We're excited to announce today the debut of the new "showcase" format in the GDELT GEO 2.0 API! This new output format renders the standard HTML map in your browser, but instead of requiring you to click on each individual location to see the image results from that point or country, this format divides your search results into a 5 degree grid and one image is selected for display from each grid cell and displayed in a popup with up to 100 images total displayed on the map. This is particularly useful for presentations and for rapidly triaging matching imagery from across the world. This format is only available for pointdata, country, sourcecountry, imagesourcecountry, imagecountry and imagepoint data modes.

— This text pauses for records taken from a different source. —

Computed values

| Crystal | Symmetry | Case | Theory | Remark | Result | experiment |
|---|---|---|---|---|---|---|
| In2SbTe | P4/mmm | - | TM | - | calculated electronic band gap 0.00 eV | - |
| Cu | - | - | MS-B86bl | - | volume per atom 11.4 A^3/atom | volume = 11.81 Å³/atom (diffraction) |
| Cd2SiS4 | I-42m | - | LDA | - | volume per atom 23.0 A^3/atom | - |
| Bi4Sb2Se3 | P-3m1 | - | rVV10 | without LO-TO splitting | top zone-centre optical mode 145 1/cm | - |
| ZnScAl2 | F-43m | - | HISS+SOC | - | calculated electronic band gap 0.00 eV | - |
| SnPtPd2 | P4/mmm | -1.5% isotropic strain within the (001) plane | vdW-DF2 | - | lowest Γ-point phonon frequency excluding acoustic modes (imaginary reported as negative) 66.70 1/cm | - |
| InPdAu2 | I4/mmm | - | PET-OMat-S (machine-learned potential) | without LO-TO splitting | top zone-centre optical mode 137 1/cm | - |
| Mg2Cd2HgTe5 | Imm2 | +1.6% biaxial strain in the (100) plane, other dimensions held | PBEsol | - | lowest Γ-point phonon frequency excluding acoustic modes (imaginary reported as negative) 24.14 1/cm | - |
| Zn3MgTe4 | Amm2 | - | RS-DDH | - | calculated electronic band gap 2.24 eV | Zn3MgTe4 (alloy, F-43m): band gap = 2.4 eV (UV-vis-NIR transmittance) |
| Hg3STeSe | Cc | - | LDA | - | volume per atom 28.7 A^3/atom | - |
| GaPt2Ti2Sb | I-42d | - | PET-OMat-S (machine-learned potential) | - | volume per atom 19.1 A^3/atom | - |
| MgZr2N | R-3m | - | MS-PBEl | doubtful: it includes the strain energy of another functional's geometry | formation energy per atom -0.87 eV per atom | - |
| AuPtRhLu | Pmmm | - | r²SCAN | - | density 16.48 g cm⁻³; mean nearest-neighbor separation 2.851 Å; unit-cell edge length a 3.955 Å; unit cell dimension b 4.108 Å; lattice parameter c 4.154 Å; average of the 12 shortest interatomic distances from the Lu site 2.880 Å | - |
| BaMgAg2In2 | P-3m1 | - | r²SCAN | - | ab-plane electron-phonon resistivity at 300 K 15.47 μΩ cm; ρc (phonon-limited, 300 K) 161.1 μΩ cm; λe-ph 0.480; mean free path le of conduction electrons at 300 K 8.526 nm | - |
| Sn2Ge3SeTe4 | R3m | - | rVV10 | - | volume per atom 30.2 A^3/atom | - |
| TiSc2N2 | R-3m | - | r²SCAN | - | density of states N(E) averaged over approximately EF ± 0.2 eV 0.440 states/eV per atom; intraband plasma frequency ωp (E ∥ ab) 2.757 eV; mean ρ0 × λ over crystal directions 28.31 10⁻¹⁶ Ω m²; ρλ figure of merit for basal-plane transport 21.44 10⁻¹⁶ Ω m²; product of resistivity and electron mean free path along the c direction 78.80 10⁻¹⁶ Ω m² | - |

You can see an example of this new format used to map flooding, rubble and earthquake imagery in the image at the bottom of this post.
QUICK START EXAMPLES
Using the new format is quite easy – simply use "imagehtmlshow" as your output format instead of "imagehtml"!
- Showcase Map of flooding, rubble and earthquake tagged images. Shows up to 100 images determined by Google's Cloud Vision API to depict flooding, rubble or earthquake damage. Each image is shown via a popup from the country whose press that image appeared in. Images appearing in a given country's news media could depict events in that country or events from other countries being covered in that country's press.
- Imagery From Donald Trump Articles. Shows up to 100 images from articles whose text contained the phrase "Donald Trump". Note that typically about half of these images will depict Donald Trump himself, while the other half will show either individuals close to him or others in the news in contexts relating to the US presidency.
- Imagery Captioned As Donald Trump. Shows up to 100 images whose captions contained the phrase "Donald Trump", appeared elsewhere on the web captioned as "Donald Trump", contained the OCR'd phrase "Donald Trump" or contained EXIF or other embedded metadata with the phrase "Donald Trump." Note that many of these images depict events or people relating to current events of the US president such as an image of a foreign leader or event that is captioned with Donald Trump's remarks or actions relating to that leader or event. Offers a powerful look at how the world's media are contextualizing a given phrase.
- Imagery From Happy Articles. Shows up to 100 images from articles whose text was scored as being very positive by using the "tone>10" query operator. Note that the resulting images are those that appeared in articles with positive textual contents, but no assessment is made of the image contents itself. Given global media norms, most of the images that appear here are positive or uplifting.
- Imagery From Negative Articles. Similar to the "Happy Articles" example above, but uses "tone<-10" to display up to 100 images from articles whose text was scored as very negative.